Stochastic Learning of Computational Resource Usage as Graph Structured Multimarginal Schrödinger Bridge
This addresses the challenge of predicting computational resource usage for software systems, which is incremental as it applies an existing mathematical framework (Schrödinger bridge) to a specific domain problem.
The authors tackled the problem of learning time-varying stochastic computational resource usage from measured profile snapshots, proposing a graph-structured Schrödinger bridge method that enables nonparametric learning and prediction of the most-likely time-varying distribution of resource availability. They demonstrated practical use in case studies including a single-core nonlinear model predictive controller and synthetic multi-core software.
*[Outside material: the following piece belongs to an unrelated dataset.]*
DFT-r2SCAN run on 3C-SiC–a-Hf0.9P0.1O2.05 interface (remark: a learned potential made the glass; this method failed its lab check) finished: mass density of the insulator = 7.890 g/cc, optical dielectric constant of the insulator = 3.759
DFT-r2SCAN run on amorphous Dy0.8Si0.2O1.6 on InP (remark: a learned potential made the glass; this method failed its lab check) finished: mass density of the insulator = 7.271 g/cc, optical dielectric constant of the insulator = 3.515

We propose to learn the time-varying stochastic computational resource usage of software as a graph structured Schrödinger bridge problem. In general, learning the computational resource usage from data is challenging because resources such as the number of CPU instructions and the number of last level cache requests are both time-varying and statistically correlated. Our proposed method enables learning the joint time-varying stochasticity in computational resource usage from the measured profile snapshots in a nonparametric manner. The method can be used to predict the most-likely time-varying distribution of computational resource availability at a desired time. We provide detailed algorithms for stochastic learning in both single and multi-core cases, discuss the convergence guarantees, computational complexities, and demonstrate their practical use in two case studies: a single-core nonlinear model predictive controller, and a synthetic multi-core software.